Civil law is primarily contrasted against common law, which is the legal system developed among Anglo-Saxon people, especially in England. The original difference is that, historically, common law was law developed by custom, beginning before there were any written laws and continuing to be applied by courts after there were written laws, too, whereas civil law developed out of the Roman law of Justinian’s Corpus Juris Civilis (Corpus Iuris Civilis). In later times, civil law became codified as droit coutumier or customary law that were local compilations of legal principles recognized as normative.
Sparked by the age of enlightenment, attempts to codify private law began during the second half of the 18th century (see civil code), but civil codes with a lasting influence were promulgated only after the French Revolution, in jurisdictions such as France (with its Napoleonic Code), Austria (see ABGB), Quebec (see Civil Code of Quebec), Spain (Codigo Civil), the Netherlands and Germany (see Burgerliches Gesetzbuch).
However, codification is by no means a defining characteristic of a civil law system, as e. g.the civil law systems of Scandinavian countries remain largely uncodified, whereas common law jurisdictions have frequently codified parts of their laws, e. g. in the U. S. Uniform Commercial Code. There are also mixed systems, such as the laws of Scotland, Louisiana, Quebec, Namibia and South Africa. Thus, the difference between civil law and common law lies less in the mere fact of codification, but in the methodological approach to codes and statutes. In civil law countries, legislation is seen as the primary source of law.
By default, courts thus base their judgments on the provisions of codes and statutes, from which solutions in particular cases are to be derived. Courts thus have to reason extensively on the basis of general rules and principles of the code, often drawing analogies from statutory provisions to fill lacunae and to achieve coherence. By contrast, in the common law system, cases are the primary source of law, while statutes are only seen as incursions into the common law and thus interpreted narrowly. The underlying principle of separation of powers is seen somewhat differently in civil law and common law countries.
In some common law countries, especially the United States, judges are seen as balancing the power of the other branches of government. By contrast, the original idea of separation of powers in France was to assign different roles to legislation and to judges, with the latter only applying the law (the judge as la bouche de la loi; ‘the mouth of the law’).
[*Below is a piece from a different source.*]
"mean_Å": 2.77}}, "charge_e": -1.35, "volume_Å³": 19.0, "moment_μB": 0.0, "atoms_near": "Ta -0.45 0.42 -2.31; Ta 1.27 -0.46 2.05; Ta -1.36 2.16 0.30; Ta -1.10 -2.23 0.86; Ta 1.99 -1.19 -1.33; Ta 2.20 1.64 0.45; N 0.52 -2.74 -0.54; Ta -2.91 -0.29 -0.84; Ta -1.20 0.05 2.86; N -2.68 -0.87 1.32; N 0.61 3.11 0.74; Ta -0.94 -2.51 -1.93"}, "moving_most_across_the_top": "Ta, 2.4 Å from the guest", "at_the_end": {"neighbours": {"Ta": {"count": 10, "shortest_Å": 2.46, "mean_Å": 2.89}}, "charge_e": -1.48, "volume_Å³": 21.0, "moment_μB": 0.0}, "jump_Å": 2.16, "neighbours_left_behind": 6, "other_atoms_that_moved_over_1_Å": ["Ta 2.0"], "band": [[0.0, 0.0], [0.4, 0.82], [0.4, 0.48], [0.7, 0.43], [1.1, 0.38], [1.7, 0.19], [2.2, -0.15]], "other_bands'_tops_eV": ["0.82", "0.82", "0.94", "0.94", "1.51 (unfinished)", "1.08 (unfinished)"], "moved_with_spin": false, "rise_in_the_cell's_pressure_from_start_to_top_GPa": 0.01}}], "run_times": ["a search for paths on the learned potential PET-MAD-S 1.6 (101 atoms): 3,007 s on 16 vCPUs (Intel Xeon).", "r²SCAN relaxations and elastic bands in our DFT code, for a guest in a void, 13 runs (101 atoms): 53 to 142 s each on one H200.", "searches for saddles and their ends with a learned potential, and not DFT, 6 runs (101 atoms): 27 to 112 s each on one shared H100.", "searches for lower electronic states, and single points in r²SCAN, PBEsol and RPBE, in our DFT code, 8 runs (100 to 101 atoms): 51 to 161 s each on one H200.", "a search for paths on the learned potential PET-MAD-S 1.6 (101 atoms): 1,108 s on 4 vCPUs (Intel Xeon).", "r²SCAN relaxation of an element's crystal in our DFT code (2 atoms): 12 s on 8 vCPUs (AMD EPYC).", "PBEsol relaxation of an element's crystal in our DFT code (2 atoms): 9 s on 8 vCPUs (AMD EPYC).", "RPBE relaxation of an element's crystal in our DFT code (2 atoms): 8 s on 8 vCPUs (AMD EPYC).", "searches for lower electronic states, and single points in r²SCAN, PBEsol and RPBE, in our DFT code (100 atoms): 65 s on one H100."]}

This translates into the fact that many civil law jurisdictions reject the formalistic notion of binding precedent (although paying due consideration to settled case-law), and that certain civil law systems are based upon the inquisitorial system rather than the adversarial system.
There are other notable differences between the legal methodologies of various civil law countries. For example, it is often said that common law opinions are much longer and contain elaborate reasoning, whereas legal opinions in civil law countries are usually very short and formal in nature. This is in principle true in France, where judges cite only legislation, but not prior case law. (However, this does not mean that judges do not consider it when drafting opinions.)
By contrast, court opinions in German-speaking countries can be as long as English ones, and normally discuss prior cases and academic writing extensively. There are, however, certain sociological differences. Civil law judges are usually trained and promoted separately from advocates, whereas common law judges are usually selected from accomplished and reputable advocates. Also, the influence of articles by legal academics on case law tends to be much greater in civil law countries.